Yea or Nay? Yea: As mentioned above, functionality and options continue to increase in enterprise software. The redundancy and scalability of cloud-based solutions, not to mention the affordable nature, really have put them in the forefront of enterprise upgrades. Vendors are learning from the outages of the past and maximizing uptime. As an example of decreasing costs, Amazon just reduced pricing, e.g. dropping S3 pricing by 24-27% for all regions.
Yea or Nay? Nay. Google only fixed HTTP Live Streaming in Android 4.0 Ice Cream Sandwich. At the time of this writing, Android 4.0+ devices account for only 34.2% of the Android ecosystem.
To make matters worse, Adobe took what was a fledgling Live streaming environment on Android (using Flash Player) and drove a knife through it by deciding to stop support Adobe Flash Player on Android.
Yea or Nay? Yea. Native apps continue to dominate consumer, enterprise and media attention. Furthermore, the pace of innovation for pure browser-based HTML5 apps is severely limited by cross-browser issues and OS limitations. Consumer-focused apps that have unified user interface requirements continue to move away from HTML5.

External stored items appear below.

Estimates for ideal, clean interfaces

estimated r2SCAN+rVV10 gives PdF4(100) covered by tetragonal MoO2(101) (remark: this method failed a lab check: work of separation) a work of separation of 3.52 J/m².

estimated r2SCAN+rVV10 gives NbAu2(10-10) covered by TiSb2(112) a work of separation of 3.42 J/m².

estimated r2SCAN+rVV10 predicts that Fm-3m LaH2(111) on P63/mmc AuSn(10-11) has a work of separation of 1.83 J/m².

estimated r2SCAN+rVV10 predicts that YMg(110) covered by Nb2C(201) has a work of separation of 3.18 J/m².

Estimated by a model fitted to DFT

Task: estimate the ML-estimated r²SCAN+rVV10 result for Ca2PI (0001) with an AuSn (10-10) overlayer (remark: this method failed a lab check: work of separation).
Answer: work of separation 0.24 J/m²

Task: estimate the ML-estimated r²SCAN+rVV10 result for ScPt3 (111) with a MoN (11-20) overlayer.
Answer: work of separation 3.84 J/m²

Machine-learning estimates, not calculations

Crystal	Method	Interfacial work of separation [J/m2]
Fm-3m NaCl(100) on P4/nmm LaSF(001)	estimated r²SCAN+rVV10	0.7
Note: every value here is a machine-learned estimate of the named method's result; none was calculated or measured. Some random noise has been added.

Method: ML-estimated HSE06 hybrid DFT; property: binding energy Eb (positive = bound) for neutral defects; structure: Y at a substitutional site complexed with S at a substitutional site in Ge; value: 2.7 eV.
Property: binding energy (positive if they attract) (between neutral defects); system: the sodium-nickel pair (NaSn–NiSn) in rutile stannic oxide (P4$_{2}$/mnm, No. 136); ML-estimated HSE06 hybrid DFT value: 0.58 eV.
As for the Be_Si substitutional defect at an interface site in the a-In0.8Nb0.2O1.7/Si(001) stack (remark: an idealized interface; a learned potential made the glass), the segregation energy (dopant energy at the best interface site minus that inside the semiconductor) with ML-estimated r2SCAN meta-GGA comes out at -1.5 eV.
What does ML-estimated HSE06 hybrid DFT give for the E_bind for neutral pair from neutral constituents (energy released on pairing) of a defect pair of a substitutional Ge impurity at the Al site and a Hf interstitial (Ge_Al–Hfᵢ) in AlAs (aluminium arsenide)? 0.6 eV.
Property: Eb (isolated defects minus complex) for neutral pair from neutral constituents; system: the W interstitial adjacent to Se on the O site in alpha-Al₂O₃; ML-estimated HSE06 hybrid DFT value: about -0.21 eV.
The short answer is that the ML-estimated r2SCAN meta-GGA segregation energy per atom (most stable interface position minus a position inside the semiconductor) for interstitial Al at an interface site in the Tl (hcp)/Si(001) stack (remark: an idealized interface) is -1.8 eV.
The predicted relaxed separation work (lower of the values for leaving the impurity on the film or on the substrate) for NiSi(011) covered first with 0.27 ML of Cl and then with In(101) (remark: this method has passed no lab check, and failed one on pairs that react), using ML-estimated r2SCAN+rVV10, is about 1.3 J m-2.
The minimum segregation energy (interface minus semiconductor interior, at the most favourable site) obtained with ML-estimated r2SCAN meta-GGA for the Ti interstitial at the interface between a-Ta0.7La0.3O2.2 and Si(001) (remark: an idealized interface; a learned potential made the glass) is -1.17 eV.
The relaxed work of separation that ML-estimated r2SCAN+rVV10 assigns to a layer of V(110) on a substrate of V-terminated SrVO3(001) with F at a dose of 5.1e14 cm^-2 sandwiched between them (remark: this method has passed no lab check, and failed one on pairs that react) is 1.4 J m-2.
Going by ML-estimated HSE06 hybrid DFT, the association energy (positive means attraction) for neutral defects for the palladium–silver complex (Pdᵢ–Ag_{Si}) in diamond cubic silicon should be 1.7 eV.
With ML-estimated HSE06 hybrid DFT, the binding energy for neutral defects (isolated defects minus complex) for a sulfur substitutional on germanium neighboring a tantalum interstitial in zinc-blende SiGe (ordered alloy) is 1.5 eV.
Using ML-estimated r2SCAN meta-GGA, we find that the work of separation (relaxed separated slabs minus the joined interface, per unit area, with the impurity on its preferred side) for the Cr(110)/Y2SiO5(001) junction incorporating Cl at a coverage of 0.46 ML (remark: not checked against measurements) is 0.4 J m-2.
Q: What is the ML-estimated r2SCAN meta-GGA best-site segregation energy for Sn on the Si sublattice at an interface site in the NbNi3 (relaxed from COD 1522733)/Si(001) stack (remark: an idealized interface)? A: -0.2 eV.

None of the values below was calculated or measured; each is a machine-learned estimate of what the named method would yield. Some random noise has been added.

If ML-r2SCAN is used for the Ni(111)/Bi2O3(-101) (bismite structure) boundary decorated with B at a coverage of 1/4 ML (remark: not checked against measurements), the resulting work of separation (relaxed, with the impurity staying on whichever surface gives the lower energy) is about 1.55 J/m2.
For interstitial Fe placed at the amorphous Al2Ti2O7-on-Si(001) interface (remark: an idealized interface; a learned potential made the glass), we find the ML-r2SCAN dopant segregation energy (best interface site relative to the semiconductor interior, negative if the interface is preferred) to be about -0.1 eV.
For ZrGe2 on SiGe(110) with the Na interstitial at the interface (remark: an idealized interface), the ML-r2SCAN minimum segregation energy (interface minus semiconductor interior, at the most favourable site) is about -1.98 eV.
According to ML-HSE06, the association energy (energy released on pairing, with all species neutral) for Bi occupying one W site directly beside the Sc adatom in monolayer WS2 equals 3.17 eV.
For reference, the ML-HSE06 neutral-interstitial binding energy for the Ag interstitial held at a vacant site bordered by four Sb in substitutional positions in Si (Fd-3m) is 2.37 eV.
For a system consisting of SiGe, ordered as zinc blende (the real alloy is random) containing the Ge monovacancy and the W_Ge substitutional defect as nearest neighbours (remark: all defects neutral), the ML-HSE06 defect-defect binding energy is 2.09 eV.
The ML-HSE06 functional places the pairwise binding energy for Ta on the Si sublattice and one C atom in an interstitial position in adjacent positions in the silicon lattice (remark: all defects neutral) at 2.61 eV.
Estimated by a model fitted to DFT

- Sn(100)/Li$_{2}$SiO$_{3}$(100): estimated r2SCAN+rVV10 (remark: this method failed a lab check: a work of adhesion's change between two substrates) interfacial work of separation 0.3 J/m2
- RbErO$_{2}$(10-14) (R-3m)/K$_{2}$SiF$_{6}$(110) (Fm-3m) interface: estimated r2SCAN+rVV10 interfacial work of separation 0.42 J/m2
- Sn(100) (I4$_{1}$/amd)/CuS$_{2}$(110) (Pa-3) interface: estimated r2SCAN+rVV10 interfacial work of separation 0.88 J/m2
- Ti$_{3}$AlC$_{2}$(0001) (P6$_{3}$/mmc)/WC(10-11) (P-6m2) interface: estimated r2SCAN+rVV10 interfacial work of separation 4.87 J/m2
- ZrSi$_{2}$(010) (Cmcm)/CuAlS$_{2}$(110) (I-42d) interface: estimated r2SCAN+rVV10 (remark: this method failed a lab check: work of separation) interfacial work of separation 1.89 J/m2
- LaPd$_{3}$(110) (Pm-3m)/LuPd(110) (Pm-3m) interface: estimated r2SCAN+rVV10 interfacial work of separation 3.39 J/m2
- Pm-3m Ba3SnO(100) on P4/mmm MnPt(001): estimated r2SCAN+rVV10 interfacial work of separation 1.92 J/m2
- P4/mmm FePt(100) on Cmm2 V2MoO8(010): estimated r2SCAN+rVV10 (remark: this method failed a lab check: work of separation) interfacial work of separation 2.7 J/m2
- ScNiSb(110) (F-43m)/Si$_{3}$Ge(112) (P-4m2) [diamond structure (110)] interface: estimated r2SCAN+rVV10 interfacial work of separation 2.14 J/m2
- R-3m NaErS2(10-14) on Pbca PdS2(001): estimated r2SCAN+rVV10 interfacial work of separation 0.48 J/m2
- ThO$_{2}$(111) (Fm-3m)/ZnS(110) (F-43m) interface: estimated r2SCAN+rVV10 interfacial work of separation 0.62 J/m2
- TiSe(10-10) (P6$_{3}$/mmc)/Pa(101) (I4/mmm) interface: estimated r2SCAN+rVV10 interfacial work of separation 2.52 J/m2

Estimated by a model fitted to DFT

compound & functional & remark & W_sep [J/m^2] \\
\hline
Re(0001) on HfC(001) (rock salt structure) & ML-predicted r2SCAN+rVV10 & this method has passed no lab check, and failed one on pairs that react & 3.47 \\
lanthanum tantalate (100) on copper(I) bromide (110) & ML-predicted r2SCAN+rVV10 & - & 0.64 \\
P-4m2 InGaSb2(001) [zincblende (100)] on I-42d ZnSnSb2(100) & ML-predicted r2SCAN+rVV10 & - & 0.83 \\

Now, on to 2013 and a new year of predictions:
1) iPad continues to dominate the enterprise. The Apple iPad, even though some initially dismissed it as a consumer toy, has become the de facto standard at the present time for corporate deployments. We see this in sales reports as well as our own enterprise engagements. We believe the iPad will continue this dominance through 2013
2) Windows 8 will eclipse Android in the enterprise. The Windows 8 tablets have been widely anticipated. While the initial launch didn’t break records, there are many enterprises have held out tablet adoption pending a legitimate Windows entry into the tablet space. As mentioned above, Android has not made significant enterprise inroads at the present, and we don’t see it competing well for the non-Apple crowd vs. the enterprise favorite, Microsoft.
3) As we predicted last year, salespeople and executives will continue to be the first to receive corporate tablets. However, sales enablement and executive review will no longer be enough and tablets will migrate to more departments throughout the enterprise. Field service professionals, creative teams, engineers, and more will embrace tablets in daily workflow and increase the enterprise penetration of tablets.
4) In a significant usage shift, file creation on tablets will become more widespread in 2013. Since they were brought out, tablets have been used primarily as a consumption device- for viewing or experiencing content – versus one used for the creation of enterprise files and documents. However, with native Microsoft Office applications for Windows 8 tablets and rumored iOS and Android versions nearing the release, the world’s most-used office suite will soon be available for corporate productivity. In addition, more tablet productivity applications are embracing document creation and modification capabilities, including devices like the Samsung Galaxy Note series, making tablets closer substitutes for PCs.
5) For new enterprise equipment, sales of tablets will significantly outpace the sales of laptops in 2013. With the increase in functionality outlined above and the availability of decent accessory keyboards (for a more traditional experience), tablets are a more powerful option than ever. In fact, they have now become a viable option for corporate users instead of, not just in addition to, laptops.
6) While hybrid HTML5-native apps lose traction for consumer apps (e.g. Facebook), they continue to gain for enterprise apps. We firmly believe that hybrid HTML5-native apps will be the platform of choice in the future. The cost of creating beautiful, responsive user interfaces is dramatically less expensive and more maintainable than building pure iOS and Android native apps. The only real question is “when”, not “if”. It may not be 2013, but 2014 is feeling pretty good.